Defendant argues that his counsel rendered ineffective assistance by calling Dr. Kania, because Dr. Kania’s testimony undercut any voluntary manslaughter claim by suggesting that defendant responded unreasonably to the victim’s asserted provocation.
Defense counsel was never asked to explain his decision to call Dr. Kania. “Generally, if it cannot be determined from the record whether counsel had a reasonable strategic basis for acting or failing to act in the manner challenged, a claim of ineffective assistance ‘is more appropriately decided in a habeas corpus proceeding.’ [Citation.]” (People v. Johnson (2009) 47 Cal.4th 668, 684-685.) The only exception would be if “there simply could be no satisfactory explanation. [Citation.]” (People v. Gray (2005) 37 Cal.4th 168, 207.)

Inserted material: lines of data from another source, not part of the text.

Relaxed structures: Pm-3m Ni3Ge(100) on Im-3m Mo(100)

4 cells of Ni3Ge(100) on 5 of Mo(100), with [001] along [02-1]; the film is strained by −0.1% and −0.1% in the plane and +0.1% along its normal. The learned potential PET-MAD placed the film on the substrate, for up to three pairs of terminations. DFT then relaxed up to 6 Å on each side of the interface, with the rest of the substrate held and the rest of the film rigid, and the same atoms of each slab alone.

The interface (16 Ge, 40 Mo and 48 Ni atoms), relaxed in r2SCAN+rVV10:
104
Lattice="3.1488 6.2976 0 -6.2976 3.1488 0 0 0 38.4" pbc="T T F"
Mo -1.565 1.579 6.716
Mo -4.713 4.728 6.716
Mo -1.565 4.728 6.716
Mo 1.584 4.728 6.716
Mo -1.565 7.877 6.716
Mo -6.295 3.149 8.069
Mo -3.146 3.149 8.069
Mo 0.003 3.149 8.069
Mo -3.146 6.298 8.069
Mo 0.003 6.298 8.069
Mo -1.572 1.576 9.729
Mo -4.721 4.724 9.729
Mo -1.572 4.724 9.729
Mo 1.577 4.724 9.729
Mo -1.572 7.873 9.729
Mo 0 0 11.262
Mo -3.149 3.149 11.262
Mo 0 3.149 11.262
Mo -3.149 6.298 11.262
Mo 0 6.298 11.262
Mo -1.574 1.575 12.855
Mo -4.729 4.733 12.87
Mo -1.581 4.72 12.876
Mo 1.582 4.727 12.875
Mo -1.567 7.864 12.869
Mo 0.005 0.011 14.392
Mo -3.152 3.136 14.393
Mo -0.009 3.156 14.397
Mo -3.148 6.296 14.371
Mo 0.011 6.289 14.394
Mo -1.572 1.573 15.986
Mo -1.613 4.742 16.019
Mo 1.613 4.706 16.015
Mo -4.696 4.772 16.006
Mo -1.598 7.824 16
Mo -3.293 2.924 17.471
Mo -0.216 3.26 17.499
Mo -6.143 3.36 17.471
Mo 0.216 6.182 17.495
Mo -3.151 6.303 17.456
Ni -1.558 1.566 19.052
Ni 0.936 2.295 19.339
Ni -2.28 4.032 19.345
Ni 2.323 5.4 19.357
Ni -0.884 7.128 19.368
Ni -4.705 3.136 19.521
Ni 0.025 4.715 19.452
Ni -3.124 6.29 19.781
Ni -0.079 0.805 21.108
Ni -3.024 2.334 21.11
Ge -0.764 3.093 21.098
Ge 0.809 6.335 21.107
Ni 1.497 3.948 21.222
Ge -3.92 4.647 21.223
Ni -1.454 5.471 21.222
Ge -2.338 7.932 21.228
Ni -1.552 1.565 22.942
Ni 0.794 2.334 22.921
Ni -4.701 3.14 22.911
Ni -2.332 3.917 22.927
Ni 2.376 5.511 22.926
Ni -3.126 6.287 22.883
Ni -0.751 7.093 22.919
Ni 0.023 4.713 22.968
Ni 0.022 0.777 24.688
Ni -3.127 2.352 24.688
Ge -0.765 3.139 24.688
Ni 1.597 3.926 24.688
Ge -3.914 4.713 24.688
Ni -1.552 5.501 24.688
Ge 0.809 6.288 24.688
Ge -2.34 7.862 24.688
Ni -1.552 1.565 26.453
Ni 0.809 2.352 26.453
Ni -4.701 3.139 26.453
Ni -2.339 3.926 26.453
Ni 0.022 4.713 26.453
Ni 2.384 5.501 26.453
Ni -3.127 6.288 26.453
Ni -0.765 7.075 26.453
Ni 0.021 0.779 28.21
Ni -3.128 2.353 28.21
Ge -0.764 3.14 28.189
Ni 1.595 3.928 28.21
Ge -3.913 4.715 28.189
Ni -1.554 5.502 28.21
Ge 0.81 6.289 28.189
Ge -2.339 7.863 28.189
Ni -1.552 1.568 29.969
Ni 0.81 2.355 29.968
Ni -4.701 3.143 29.969
Ni -2.339 3.929 29.968
Ni 0.022 4.717 29.969
Ni 2.384 5.504 29.968
Ni -3.127 6.292 29.969
Ni -0.765 7.078 29.968
Ni 0.023 0.779 31.688
Ni -3.126 2.354 31.688
Ge -0.764 3.143 31.678
Ni 1.598 3.928 31.688
Ge -3.912 4.717 31.678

Here, the initial decision to call Dr. Kania could have been reasonable. As the jury was instructed (Judicial Council of Cal. Crim. Jury Instns. (CALCRIM) No. 3428), evidence of defendant’s mental disorder was relevant to show that he did not intend to kill. (Pen. Code, § 28, subd. (a).) Thus, Dr. Kania’s testimony that defendant was not really aware of what he was doing was potentially exculpatory. In addition, his testimony that defendant was prone to act “impulsively” tended to disprove premeditation.

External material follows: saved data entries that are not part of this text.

Relaxed structures from a DFT study of Be on C's site in C (Fd-3m)

They can include metastable forms, forms that only their symmetry keeps from distorting, and reference structures, such as a clean host or a free molecule. Many lattices were held, and may come from another functional.

A supercell with the defect (1 Be and 63 C atoms, charge -2), relaxed in r2SCAN:
64
Lattice="0 0 7.1222 0 -7.1222 0 7.1222 0 0" pbc="T T T"
Be 0.445 -6.677 0.445
C 4.006 -6.677 0.445
C 2.231 -4.891 0.425
C 0.445 -3.116 0.445
C 4.006 -3.116 0.445
C 5.781 -1.341 0.425
C 5.781 -4.891 0.465
C 2.231 -1.341 0.465
C 3.111 -5.79 1.333
C 1.333 -4.011 1.333
C 4.887 -3.997 1.329
C 3.125 -2.235 1.329
C 6.68 -2.221 1.333
C 4.901 -0.442 1.333
C 6.621 -5.731 1.391
C 1.391 -0.501 1.391
C 2.231 -6.697 2.231
C 5.781 -6.657 2.231
C 0.425 -4.891 2.231
C 4.003 -4.899 2.224
C 2.224 -3.119 2.224
C 5.789 -3.113 2.224
C 0.465 -1.341 2.231
C 4.009 -1.333 2.224
C 1.333 -5.79 3.111
C 4.887 -5.794 3.125
C 3.113 -4.009 3.113
C 6.684 -3.997 3.125
C 1.328 -2.235 3.125
C 4.899 -2.223 3.113
C 3.125 -0.438 3.125
C 6.68 -0.442 3.111
C 0.445 -6.677 4.006
C 4.006 -6.677 4.006
C 2.224 -4.899 4.003
C 5.789 -4.899 4.009
C 0.445 -3.116 4.006
C 4.006 -3.116 4.006
C 2.224 -1.333 4.009
C 5.789 -1.333 4.003
C 3.125 -5.794 4.887
C 6.68 -5.79 4.901
C 1.328 -3.997 4.887
C 4.899 -4.009 4.899
C 3.113 -2.223 4.899
C 6.684 -2.235 4.887
C 1.332 -0.442 4.901
C 4.887 -0.438 4.887
C 2.231 -6.657 5.781
C 5.781 -6.697 5.781
C 0.465 -4.891 5.781
C 4.009 -4.899 5.789
C 2.224 -3.113 5.789
C 5.789 -3.119 5.789
C 0.425 -1.341 5.781
C 4.003 -1.333 5.789
C 1.391 -5.731 6.621
C 6.621 -0.501 6.621
C 4.901 -5.79 6.68
C 3.125 -3.997 6.684
C 6.68 -4.011 6.68
C 1.332 -2.221 6.68
C 4.887 -2.235 6.684
C 3.111 -0.442 6.68

A supercell with the defect (1 Be and 215 C atoms, charge -2), relaxed in r2SCAN:
216
Lattice="0 0 10.6834 0 -10.6834 0 10.6834 0 0" pbc="T T T"
Be 0.446 -10.239 0.444
C 4.003 -10.238 0.445
C 7.571 -10.238 0.445
C 5.787 -8.458 0.445
C 2.234 -8.45 0.425
C 0.445 -6.681 0.445
C 4.014 -6.67 0.442
C 7.56 -6.67 0.448
C 2.225 -4.897 0.445
C 5.787 -4.897 0.445
C 9.348 -4.897 0.445
C 0.445 -3.113 0.445
C 4.013 -3.123 0.448
C 7.56 -3.123 0.442
C 5.787 -1.335 0.445
C 9.34 -1.343 0.425
C 9.341 -8.451 0.465
C 2.233 -1.343 0.465
C 3.111 -9.351 1.333
C 6.677 -9.348 1.336
C 1.333 -7.572 1.333
C 4.897 -7.567 1.335
C 8.445 -7.554 1.331
C 3.117 -5.787 1.335
C 6.674 -5.783 1.335
C 10.238 -5.787 1.336
C 1.335 -4.006 1.336
C 4.9 -4.01 1.335
C 8.457 -4.006 1.335
C 3.129 -2.239 1.331
C 6.677 -2.226 1.335
C 10.241 -2.221 1.333
C 4.896 -0.445 1.336
C 8.463 -0.442 1.333
C 10.18 -9.289 1.394
C 1.394 -0.504 1.395
C 2.234 -10.258 2.234
C 5.787 -10.238 2.225
C 9.341 -10.219 2.233
C 0.425 -8.451 2.233
C 4.003 -8.461 2.222
C 7.564 -8.456 2.228
C 2.223 -6.68 2.222
C 5.786 -6.677 2.226
C 9.346 -6.674 2.228
C 0.445 -4.897 2.225
C 4.007 -4.898 2.226
C 7.567 -4.896 2.226
C 2.228 -3.12 2.228
C 5.788 -3.117 2.226
C 9.351 -3.113 2.222
C 0.465 -1.343 2.234
C 4.01 -1.338 2.228
C 7.571 -1.332 2.222
C 1.333 -9.351 3.111
C 8.445 -9.352 3.129
C 4.897 -9.348 3.117
C 3.114 -7.57 3.114
C 6.675 -7.567 3.116
C 10.243 -7.554 3.129
C 1.335 -5.787 3.117
C 4.896 -5.788 3.116
C 8.457 -5.785 3.116
C 3.116 -4.008 3.117
C 6.678 -4.005 3.116
C 10.238 -4.006 3.117
C 1.331 -2.239 3.129
C 4.898 -2.226 3.117
C 8.46 -2.223 3.114
C 3.129 -0.441 3.129
C 6.677 -0.445 3.117
C 10.241 -0.442 3.111
C 0.445 -10.238 4.003
C 4.014 -10.241 4.013
C 7.56 -10.235 4.013
C 2.223 -8.461 4.003
C 5.786 -8.457 4.006
C 9.346 -8.456 4.01
C 0.442 -6.67 4.013
C 4.005 -6.679 4.005
C 7.567 -6.677 4.006
C 2.226 -4.898 4.007
C 5.787 -4.897 4.006
C 9.348 -4.896 4.006
C 0.448 -3.123 4.013
C 4.007 -3.116 4.007
C 7.569 -3.115 4.005
C 2.228 -1.338 4.01
C 5.788 -1.336 4.007
C 9.351 -1.332 4.003
C 3.117 -9.348 4.897
C 6.674 -9.349 4.9
C 10.238 -9.348 4.896
C 1.335 -7.567 4.897
C 4.896 -7.568 4.896
C 8.457 -7.567 4.898
C 3.116 -5.788 4.896
C 6.677 -5.787 4.897
C 10.239 -5.783 4.9
C 1.334 -4.01 4.9
C 4.896 -4.006 4.897
C 8.458 -4.005 4.896
C 3.116 -2.226 4.899
C 6.678 -2.225 4.896
C 10.238 -2.226 4.897
C 1.335 -0.445 4.896
C 4.9 -0.444 4.9
C 8.457 -0.445 4.897
C 2.225 -10.238 5.787
C 5.787 -10.238 5.787
C 9.348 -10.238 5.787
C 0.445 -8.458 5.787
C 4.007 -8.457 5.786
C 7.567 -8.457 5.788
C 2.226 -6.677 5.786
C 5.787 -6.677 5.787
C 9.348 -6.677 5.788
C 0.445 -4.897 5.787
C 4.006 -4.897 5.787
C 7.568 -4.897 5.787
C 2.226 -3.116 5.788
C 5.787 -3.116 5.787
C 9.348 -3.117 5.786
C 0.445 -1.335 5.787
C 4.007 -1.336 5.788
C 7.567 -1.336 5.786
C 1.335 -9.348 6.678
C 4.9 -9.349 6.674
C 8.457 -9.348 6.677
C 3.116 -7.567 6.675
C 6.678 -7.568 6.678
C 10.238 -7.567 6.677
C 1.334 -5.783 6.674
C 4.896 -5.787 6.677
C 8.458 -5.788 6.678
C 3.116 -4.005 6.678
C 6.677 -4.006 6.677
C 10.239 -4.01 6.674
C 1.335 -2.226 6.677
C 4.895 -2.225 6.678
C 8.457 -2.226 6.675
C 3.116 -0.445 6.677
C 6.673 -0.444 6.674
C 10.238 -0.445 6.678
C 0.445 -10.238 7.571
C 4.013 -10.235 7.56
C 7.56 -10.241 7.56
C 2.228 -8.455 7.564
C 5.788 -8.457 7.567
C 9.351 -8.461 7.57
C 0.448 -6.67 7.56
C 4.007 -6.677 7.567
C 7.569 -6.679 7.569
C 2.226 -4.895 7.567
C 5.787 -4.897 7.567
C 9.348 -4.898 7.567
C 0.442 -3.123 7.56
C 4.005 -3.114 7.569
C 7.567 -3.116 7.567
C 2.222 -1.332 7.571
C 5.786 -1.336 7.567
C 9.346 -1.338 7.564
C 3.129 -9.352 8.445
C 1.331 -7.554 8.444
C 10.242 -2.239 8.445
C 8.444 -0.441 8.444
C 10.241 -9.351 8.463
C 6.677 -9.348 8.457
C 4.898 -7.567 8.457
C 8.46 -7.57 8.46
C 3.116 -5.785 8.457
C 6.678 -5.788 8.458
C 10.238 -5.787 8.457
C 1.335 -4.006 8.457
C 4.895 -4.005 8.458
C 8.457 -4.008 8.457
C 3.113 -2.223 8.46
C 6.675 -2.226 8.457
C 1.332 -0.442 8.463
C 4.896 -0.445 8.457
C 9.34 -10.258 9.34
C 2.233 -10.218 9.341
C 5.787 -10.238 9.348
C 4.01 -8.455 9.346
C 0.465 -8.45 9.34
C 2.228 -6.673 9.346
C 5.788 -6.677 9.347
C 0.445 -4.897 9.348
C 4.007 -4.895 9.348
C 7.567 -4.898 9.347
C 5.786 -3.116 9.348
C 9.346 -3.12 9.346
C 0.425 -1.343 9.341
C 7.564 -1.338 9.346
C 7.571 -8.461 9.351
C 9.351 -6.68 9.351
C 2.222 -3.113 9.351
C 4.003 -1.332 9.351
C 8.463 -9.351 10.241
C 1.394 -9.288 10.18
C 4.896 -9.348 10.238
C 3.129 -7.554 10.243
C 6.677 -7.567 10.239
C 10.241 -7.572 10.241
C 1.335 -5.787 10.238
C 4.9 -5.783 10.239
C 8.457 -5.787 10.239
C 3.116 -4.006 10.239
C 6.673 -4.01 10.239
C 10.238 -4.006 10.238
C 1.332 -2.22 10.241
C 4.896 -2.226 10.239
C 8.444 -2.239 10.243
C 10.178 -0.504 10.18
C 3.111 -0.442 10.241
C 6.677 -0.445 10.238

A supercell with the defect (1 Be and 63 C atoms, charge -2), relaxed in HSE06 with r2SCAN's correction to the forces for the k-mesh:
64
Lattice="0 0 7.0868 0 -7.0868 0 7.0868 0 0" pbc="T T T"
Be 0.443 -6.644 0.443
C 3.987 -6.645 0.442
C 2.222 -4.866 0.424
C 0.444 -3.101 0.442
C 3.987 -3.101 0.442
C 5.752 -1.336 0.424
C 5.752 -4.866 0.46
C 2.222 -1.336 0.46
C 3.095 -5.76 1.327
C 1.325 -3.99 1.327
C 4.862 -3.976 1.323
C 3.109 -2.223 1.323
C 6.646 -2.209 1.327
C 4.876 -0.44 1.327
C 6.585 -5.699 1.387
C 1.385 -0.499 1.387
C 2.222 -6.663 2.22
C 5.752 -6.627 2.221
C 0.426 -4.866 2.221
C 3.984 -4.875 2.212
C 2.213 -3.104 2.212
C 5.761 -3.098 2.212
C 0.462 -1.336 2.22
C 3.99 -1.328 2.212
C 1.325 -5.76 3.096
C 4.862 -5.764 3.111
C 3.097 -3.988 3.099
C 6.649 -3.976 3.111
C 1.321 -2.223 3.11
C 4.874 -2.211 3.099
C 3.109 -0.436 3.11
C 6.646 -0.44 3.096
C 0.444 -6.645 3.985
C 3.987 -6.645 3.986
C 2.213 -4.875 3.983
C 5.761 -4.875 3.988
C 0.444 -3.101 3.986
C 3.987 -3.101 3.985
C 2.214 -1.328 3.988
C 5.761 -1.328 3.983
C 3.109 -5.764 4.864
C 6.646 -5.76 4.878
C 1.321 -3.976 4.864
C 4.874 -3.988 4.876
C 3.097 -2.211 4.875
C 6.649 -2.223 4.864
C 1.325 -0.44 4.878
C 4.862 -0.436 4.864
C 5.752 -6.663 5.75
C 2.222 -6.627 5.75
C 0.462 -4.866 5.75
C 3.99 -4.875 5.759
C 2.214 -3.099 5.759
C 5.761 -3.104 5.759
C 0.426 -1.336 5.75
C 3.984 -1.328 5.759
C 4.876 -5.76 6.647
C 1.385 -5.7 6.587
C 6.646 -3.99 6.647
C 1.325 -2.209 6.647
C 6.586 -0.499 6.587
C 3.095 -0.44 6.647
C 3.109 -3.976 6.651
C 4.862 -2.223 6.651

A supercell with the defect (1 Be and 63 C atoms, charge -2), relaxed in PBEsol with r2SCAN's correction to the forces for the k-mesh:
64
Lattice="0 0 7.1099 0 -7.1099 0 7.1099 0 0" pbc="T T T"
Be 0.445 -6.666 0.444
C 4 -6.666 0.443
C 2.229 -4.883 0.425
C 0.445 -3.111 0.443
C 4 -3.111 0.444
C 5.771 -1.34 0.425
C 5.772 -4.883 0.462
C 2.229 -1.34 0.462
C 3.105 -5.778 1.331
C 1.33 -4.003 1.331
C 4.878 -3.989 1.327
C 3.119 -2.23 1.327
C 6.667 -2.216 1.331
C 4.892 -0.441 1.331
C 6.607 -5.718 1.392
C 1.39 -0.502 1.392
C 2.229 -6.685 2.227
C 5.772 -6.648 2.227
C 0.427 -4.883 2.227
C 3.997 -4.891 2.219
C 2.221 -3.114 2.219
C 5.78 -3.108 2.219
C 0.464 -1.34 2.227
C 4.003 -1.332 2.219
C 1.33 -5.779 3.107
C 4.878 -5.782 3.121
C 3.107 -4.001 3.109
C 6.671 -3.989 3.121
C 1.326 -2.23 3.121
C 4.89 -2.219 3.109
C 3.119 -0.437 3.121
C 6.667 -0.441 3.107
C 0.445 -6.666 3.998
C 4 -6.666 3.998
C 2.221 -4.891 3.995
C 5.78 -4.891 4.002
C 0.445 -3.111 3.998
C 4 -3.111 3.998
C 2.221 -1.332 4.001
C 5.78 -1.332 3.995
C 3.119 -5.782 4.88
C 6.667 -5.779 4.894
C 1.326 -3.989 4.88
C 4.89 -4.001 4.891
C 3.107 -2.219 4.891
C 6.671 -2.23 4.88
C 1.33 -0.441 4.894
C 4.878 -0.437 4.88
C 5.771 -6.685 5.77
C 2.229 -6.648 5.77
C 0.464 -4.883 5.77
C 4.003 -4.891 5.778
C 2.221 -3.108 5.778
C 5.78 -3.114 5.778
C 0.427 -1.34 5.77
C 3.997 -1.332 5.778
C 1.39 -5.718 6.608
C 6.607 -0.502 6.608
C 4.892 -5.779 6.669
C 3.119 -3.989 6.673
C 6.667 -4.003 6.669
C 1.33 -2.216 6.669
C 4.878 -2.23 6.673
C 3.105 -0.441 6.669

Dr. Kania’s testimony was also helpful in another way. The single biggest problem for the defense was the excessive violence of defendant’s attack. The fact that he would not stop stabbing the victim — even while Quintero was hitting him with a baseball bat — made him look like a monster. The autopsy physician’s testimony, illustrated by gruesome photographs, detailed the victim’s extensive injuries. Dr. Kania was able to turn this evidence around, at least to some extent, by testifying that what it actually showed was that defendant was not himself. Once the knife was knocked out of his hand, Dr. Kania testified, defendant “reverted back to the sort of person that he had been in the years of that relationship. Someone who was concerned about her well[‑]being, who told . . . people to call an ambulance . . . .”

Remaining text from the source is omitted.